== EXERCISE DETAILS ==
List all the things that, according to the supplied text on installing Siege on Fedora 43, the detailed performance report delivered by Siege covers.

== SUPPLIED TEXT ==
How To Install Siege on Fedora 43

Deploying a web application without stress-testing it first is like opening a restaurant without a trial service — everything looks fine until real traffic hits and the server collapses. If you’re running Fedora 43 and want to know how your web server performs under load, Siege is the tool you need. This guide covers every step to install Siege on Fedora 43, configure it properly, and run your first benchmarking test — whether you’re a developer checking your app’s limits or a sysadmin validating infrastructure capacity. By the end of this Linux server tutorial, you’ll have a fully working Siege setup and the confidence to use it.
What Is Siege and Why Does It Matter for Your Fedora Server?
Siege is a free, open-source HTTP load testing and benchmarking utility originally developed by Joe Dog Software. It simulates a configurable number of concurrent users hitting one or more URLs, then delivers a detailed performance report covering response times, throughput, transaction rates, and failure counts.
Unlike lighter tools such as curl or ping, Siege actively stresses your server under realistic multi-user conditions. This makes it invaluable before a product launch, a major content release, or any event that could cause unexpected traffic spikes.
On Fedora 43, Siege ships directly in the official Fedora package repositories — no extra repos, no manual GPG keys, and no third-party risk. The current available version is siege-4.1.7-3.fc43, maintained and patched by Fedora’s packaging team.

== DATA EXTRACTS ==
Relaxed structures from a DFT study of the reaction SiH2Cl* → SiHCl* + H* (decomposition of an adsorbed fragment; the group's H moves to a surface Si atom that is three or more bonds from its site, and its Si atom bonds to a surface Si atom that is two bonds from its site) at the two atoms of one dimer (Si-SiH2Cl and Si-Cl) on otherwise clean Si(001)-2×1, with one Ge atom just under the site

They can include metastable forms and reference structures, such as a clean host or a free molecule. Learned potentials proposed many of the starting structures, and made any amorphous part.

A slab (Cl2GeH34Si112), relaxed in r2SCAN+rVV10 with the first 64 atoms held:
149
Lattice="15.3748 0 0 0 15.3748 0 0 0 25" pbc="T T F"
H 1.922 0.789 6
H 5.766 0.789 6
H 9.609 0.789 6
H 13.453 0.789 6
H 1.922 3.055 6
H 5.766 3.055 6
H 9.609 3.055 6
H 13.453 3.055 6
H 1.922 4.633 6
H 5.766 4.633 6
H 9.609 4.633 6
H 13.453 4.633 6
H 1.922 6.899 6
H 5.766 6.899 6
H 9.609 6.899 6
H 13.453 6.899 6
H 1.922 8.476 6
H 5.766 8.476 6
H 9.609 8.476 6
H 13.453 8.476 6
H 1.922 10.742 6
H 5.766 10.742 6
H 9.609 10.742 6
H 13.453 10.742 6
H 1.922 12.32 6
H 5.766 12.32 6
H 9.609 12.32 6
H 13.453 12.32 6
H 1.922 14.586 6
H 5.766 14.586 6
H 9.609 14.586 6
H 13.453 14.586 6
Si 1.922 1.922 6.968
Si 5.766 1.922 6.968
Si 9.609 1.922 6.968
Si 13.453 1.922 6.968
Si 1.922 5.766 6.968
Si 5.766 5.766 6.968
Si 9.609 5.766 6.968
Si 13.453 5.766 6.968
Si 1.922 9.609 6.968
Si 5.766 9.609 6.968
Si 9.609 9.609 6.968
Si 13.453 9.609 6.968
Si 1.922 13.453 6.968
Si 5.766 13.453 6.968
Si 9.609 13.453 6.968
Si 13.453 13.453 6.968
Si 0 1.922 8.327
Si 3.844 1.922 8.327
Si 7.687 1.922 8.327
Si 11.531 1.922 8.327
Si 0 5.766 8.327
Si 3.844 5.766 8.327
Si 7.687 5.766 8.327
Si 11.531 5.766 8.327
Si 0 9.609 8.327
Si 3.844 9.609 8.327
Si 7.687 9.609 8.327
Si 11.531 9.609 8.327
Si 0 13.453 8.327
Si 3.844 13.453 8.327
Si 7.687 13.453 8.327
Si 11.531 13.453 8.327
Si 3.872 0.002 9.686
Si 7.636 0.011 9.701
Si 11.542 0.009 9.702
Si -0.001 3.839 9.678
Si 3.879 3.834 9.669
Si 7.648 3.841 9.675
Si 11.609 3.831 9.666
Si 3.843 7.696 9.676
Si 7.622 7.686 9.678
Si 11.58 7.701 9.667
Si 15.332 7.692 9.673
Si 3.895 11.527 9.693
Si 7.662 11.528 9.701
Si 11.571 11.523 9.708
Si 15.353 11.531 9.693
Si 15.325 15.372 9.676
Si 9.641 3.821 10.89
Si 9.609 7.74 10.894
Si 1.903 15.37 10.935
Si 9.583 0.03 11.002
Si 1.946 3.854 10.962
Si 1.891 7.691 10.957
Si 1.941 11.519 10.962
Si 9.612 11.513 10.998
Si 5.754 3.822 11.112
Si 13.493 3.838 11.118
Si 5.719 7.708 11.116
Si 13.454 7.708 11.122
Si 13.437 15.356 11.132
Si 5.749 0.003 11.159
Si 5.785 11.516 11.161
Si 13.47 11.521 11.155
Si 9.699 5.776 12.102
Si 1.917 1.913 12.257
Si 9.531 1.998 12.348
Si 1.942 5.771 12.286
Si 1.926 9.607 12.292
Si 9.588 9.574 12.344
Si 1.917 13.457 12.266
Si 9.592 13.458 12.311
Si 13.516 1.911 12.516
Si 5.642 5.762 12.45
Si 13.557 5.769 12.491
Si 5.744 1.929 12.573
Si 5.715 9.591 12.584
Si 13.467 9.603 12.574
Si 5.745 13.448 12.559
Si 13.468 13.448 12.562
Ge 7.792 5.77 13.46
Si 11.508 5.819 13.647
Si 0.134 1.806 13.815
Si 11.499 1.891 13.784
Si 3.715 2.022 13.804
Si 3.704 5.743 13.822
Si 0.141 5.902 13.828
Si 0.115 9.473 13.833
Si 3.686 9.634 13.825
Si 11.417 9.639 13.817
Si 3.723 13.34 13.813
Si 11.435 13.334 13.826
Si 7.765 13.541 13.827
Si 0.121 13.551 13.812
Si 7.737 1.905 13.911
Si 7.73 9.491 13.884
Si 0.994 3.86 14.524
Si 10.603 3.878 14.513
Si 0.998 11.506 14.529
Si 2.842 15.367 14.548
Si 8.672 11.518 14.585
Si 10.455 15.321 14.553
Si 8.302 3.983 14.999
Si 8.438 7.491 15.003
Si 3.085 7.686 15.018
Si 10.825 7.651 14.951
Si 3.215 3.864 15.207
Si 3.216 11.505 15.229
Si 10.893 11.494 15.216
Si 8.257 0.008 15.257
Si 0.654 7.687 15.316
Si 0.619 15.364 15.28
H 6.183 5.76 16.357
H 3.744 7.681 16.361
Si 7.669 5.776 16.477
Cl 11.596 7.5 16.872
Cl 8.152 5.738 18.477

A slab (Cl2GeH34Si112), relaxed in r2SCAN+rVV10 with the first 64 atoms held:
149
Lattice="15.3748 0 0 0 15.3748 0 0 0 25" pbc="T T F"
H 1.922 0.789 6
H 5.766 0.789 6
H 9.609 0.789 6
H 13.453 0.789 6
H 1.922 3.055 6
H 5.766 3.055 6
H 9.609 3.055 6
H 13.453 3.055 6
H 1.922 4.633 6
H 5.766 4.633 6
H 9.609 4.633 6
H 13.453 4.633 6
H 1.922 6.899 6
H 5.766 6.899 6
H 9.609 6.899 6
H 13.453 6.899 6
H 1.922 8.476 6
H 5.766 8.476 6
H 9.609 8.476 6
H 13.453 8.476 6
H 1.922 10.742 6
H 5.766 10.742 6
H 9.609 10.742 6
H 13.453 10.742 6
H 1.922 12.32 6
H 5.766 12.32 6
H 9.609 12.32 6
H 13.453 12.32 6
H 1.922 14.586 6
H 5.766 14.586 6
H 9.609 14.586 6
H 13.453 14.586 6
Si 1.922 1.922 6.968
Si 5.766 1.922 6.968
Si 9.609 1.922 6.968
Si 13.453 1.922 6.968
Si 1.922 5.766 6.968
Si 5.766 5.766 6.968
Si 9.609 5.766 6.968
Si 13.453 5.766 6.968
Si 1.922 9.609 6.968
Si 5.766 9.609 6.968
Si 9.609 9.609 6.968
Si 13.453 9.609 6.968
Si 1.922 13.453 6.968
Si 5.766 13.453 6.968
Si 9.609 13.453 6.968
Si 13.453 13.453 6.968
Si 0 1.922 8.327
Si 3.844 1.922 8.327
Si 7.687 1.922 8.327
Si 11.531 1.922 8.327
Si 0 5.766 8.327
Si 3.844 5.766 8.327
Si 7.687 5.766 8.327
Si 11.531 5.766 8.327
Si 0 9.609 8.327
Si 3.844 9.609 8.327
Si 7.687 9.609 8.327
Si 11.531 9.609 8.327
Si 0 13.453 8.327
Si 3.844 13.453 8.327
Si 7.687 13.453 8.327
Si 11.531 13.453 8.327
Si 3.869 0.004 9.697
Si 7.631 0.005 9.698
Si 11.528 0.007 9.703
Si 15.309 -0.001 9.683
Si 3.895 3.834 9.667
Si 7.666 3.841 9.676
Si 11.607 3.832 9.666
Si 15.363 3.841 9.681
Si 3.854 7.696 9.675
Si 7.634 7.688 9.678
Si 11.574 7.702 9.665
Si 15.321 7.692 9.677
Si 3.907 11.529 9.689
Si 7.67 11.528 9.696
Si 11.568 11.522 9.705
Si 15.347 11.531 9.69
Si 1.89 -0.001 10.941
Si 1.953 3.842 10.941
Si 9.65 3.813 10.904
Si 1.895 7.69 10.943
Si 9.612 7.721 10.903
Si 1.946 11.532 10.941
Si 9.567 0.028 10.999
Si 9.613 11.507 10.998
Si 5.771 3.816 11.111
Si 13.487 3.839 11.129
Si 5.73 7.706 11.114
Si 13.443 7.701 11.13
Si 13.42 15.37 11.141
Si 5.75 0.011 11.169
Si 5.796 11.528 11.157
Si 13.466 11.527 11.154
Si 9.735 5.768 12.113
Si 1.917 1.921 12.268
Si 9.551 1.968 12.335
Si 1.935 5.765 12.266
Si 1.912 9.612 12.269
Si 9.593 9.566 12.336
Si 1.916 13.453 12.269
Si 9.594 13.455 12.298
Si 5.703 5.758 12.445
Si 13.458 1.92 12.543
Si 13.5 5.77 12.512
Si 5.778 1.939 12.593
Si 5.758 9.598 12.571
Si 13.437 9.606 12.569
Si 5.763 13.452 12.567
Si 13.442 13.454 12.561
Ge 7.842 5.756 13.472
Si 11.461 5.765 13.698
Si 0.104 1.811 13.807
Si 3.729 2.032 13.806
Si 11.426 1.982 13.792
Si 3.749 5.656 13.803
Si 0.123 5.873 13.797
Si 0.099 9.497 13.809
Si 3.724 9.72 13.805
Si 11.4 9.652 13.83
Si 3.728 13.346 13.809
Si 11.414 13.35 13.827
Si 0.101 13.556 13.806
Si 7.784 13.553 13.836
Si 7.785 1.941 13.924
Si 7.754 9.494 13.896
Si 2.846 0.002 14.542
Si 0.995 3.841 14.536
Si 2.855 7.684 14.532
Si 0.984 11.527 14.543
Si 8.689 11.53 14.591
Si 10.498 15.364 14.568
Si 10.841 7.651 14.946
Si 10.798 3.915 14.989
Si 8.406 4.006 15.012
Si 8.446 7.49 15.019
Si 10.908 11.509 15.239
Si 8.292 0.022 15.255
Si 3.218 3.845 15.266
Si 0.634 7.681 15.263
Si 3.209 11.532 15.27
Si 0.622 15.371 15.265
H 6.151 5.783 16.301
H 11.376 3.943 16.362
Si 7.635 5.756 16.464
Cl 11.618 7.542 16.871
Cl 8.038 5.754 18.487

A slab (Cl2GeH34Si112), relaxed in r2SCAN+rVV10 with the first 64 atoms held:
149
Lattice="15.3748 0 0 0 15.3748 0 0 0 25" pbc="T T F"
H 1.922 0.789 6
H 5.766 0.789 6
H 9.609 0.789 6
H 13.453 0.789 6
H 1.922 3.055 6
H 5.766 3.055 6
H 9.609 3.055 6
H 13.453 3.055 6
H 1.922 4.633 6
H 5.766 4.633 6
H 9.609 4.633 6
H 13.453 4.633 6
H 1.922 6.899 6
H 5.766 6.899 6
H 9.609 6.899 6
H 13.453 6.899 6
H 1.922 8.476 6
H 5.766 8.476 6
H 9.609 8.476 6
H 13.453 8.476 6
H 1.922 10.742 6
H 5.766 10.742 6
H 9.609 10.742 6
H 13.453 10.742 6
H 1.922 12.32 6
H 5.766 12.32 6
H 9.609 12.32 6
H 13.453 12.32 6
H 1.922 14.586 6
H 5.766 14.586 6
H 9.609 14.586 6
H 13.453 14.586 6
Si 1.922 1.922 6.968
Si 5.766 1.922 6.968
Si 9.609 1.922 6.968
Si 13.453 1.922 6.968
Si 1.922 5.766 6.968
Si 5.766 5.766 6.968
Si 9.609 5.766 6.968
Si 13.453 5.766 6.968
Si 1.922 9.609 6.968
Si 5.766 9.609 6.968
Si 9.609 9.609 6.968
Si 13.453 9.609 6.968
Si 1.922 13.453 6.968
Si 5.766 13.453 6.968
Si 9.609 13.453 6.968
Si 13.453 13.453 6.968
Si 0 1.922 8.327
Si 3.844 1.922 8.327
Si 7.687 1.922 8.327
Si 11.531 1.922 8.327
Si 0 5.766 8.327
Si 3.844 5.766 8.327
Si 7.687 5.766 8.327
Si 11.531 5.766 8.327
Si 0 9.609 8.327
Si 3.844 9.609 8.327
Si 7.687 9.609 8.327
Si 11.531 9.609 8.327
Si 0 13.453 8.327
Si 3.844 13.453 8.327
Si 7.687 13.453 8.327
Si 11.531 13.453 8.327
Si 15.309 0.001 9.682
Si 3.903 3.845 9.687
Si 7.67 3.847 9.696
Si 15.346 3.844 9.691
Si 11.569 3.851 9.705
Si 3.855 7.682 9.677
Si 7.634 7.685 9.679
Si 11.573 7.674 9.666
Si 15.322 7.683 9.676
Si 3.899 11.539 9.672
Si 7.665 11.535 9.675
Si 11.607 11.542 9.666
Si 15.366 11.535 9.68
Si 3.869 15.372 9.696
Si 7.63 15.371 9.698
Si 11.528 15.368 9.702
Si 1.89 0.004 10.939
Si 1.945 3.845 10.941
Si 1.895 7.69 10.942
Si 9.61 7.653 10.906
Si 1.954 11.537 10.943
Si 9.648 11.558 10.901
Si 9.613 3.865 10.998
Si 9.566 15.346 10.998
Si 13.419 0.006 11.139
Si 5.733 7.68 11.119
Si 13.443 7.671 11.128
Si 13.489 11.539 11.126
Si 5.778 11.551 11.12
Si 5.792 3.844 11.152
Si 13.466 3.848 11.156
Si 5.75 15.363 11.169
Si 9.702 9.606 12.12
Si 1.921 1.924 12.269
Si 9.597 1.917 12.299
Si 1.906 5.768 12.267
Si 9.604 5.804 12.331
Si 1.941 9.613 12.268
Si 9.547 13.404 12.331
Si 1.915 13.46 12.268
Si 5.742 9.616 12.478
Si 13.502 9.606 12.502
Si 13.455 13.457 12.54
Si 5.762 1.923 12.567
Si 13.444 1.92 12.562
Si 5.723 5.776 12.552
Si 13.439 5.768 12.57
Si 5.777 13.435 12.593
Si 7.863 9.623 13.493
Si 11.461 9.612 13.678
Si 0.104 1.82 13.804
Si 7.786 1.808 13.834
Si 3.731 2.031 13.812
Si 11.418 2.022 13.83
Si 3.711 5.661 13.804
Si 11.403 5.714 13.829
Si 0.098 5.88 13.81
Si 0.121 9.499 13.791
Si 3.756 9.723 13.805
Si 3.728 13.349 13.806
Si 11.421 13.393 13.786
Si 0.099 13.572 13.803
Ge 7.727 5.872 13.934
Si 7.784 13.431 13.924
Si 2.848 0.002 14.546
Si 0.991 3.85 14.538
Si 2.856 7.701 14.539
Si 0.981 11.538 14.519
Si 10.492 0.008 14.568
Si 8.708 3.81 14.617
Si 10.855 7.73 14.929
Si 8.465 7.941 15.01
Si 8.394 11.345 14.995
Si 10.794 11.453 14.974
Si 0.621 0.007 15.266
Si 3.212 3.847 15.271
Si 10.928 3.859 15.254
Si 0.631 7.697 15.267
Si 3.195 11.535 15.25
Si 8.285 15.344 15.258
H 11.366 11.424 16.35
Si 7.847 9.626 16.608
Cl 11.628 7.844 16.861
Cl 5.796 9.523 16.908
H 8.454 9.651 17.966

== OUTPUT FOR THIS TASK ==
The detailed performance report covers response times, throughput, transaction rates, and failure counts.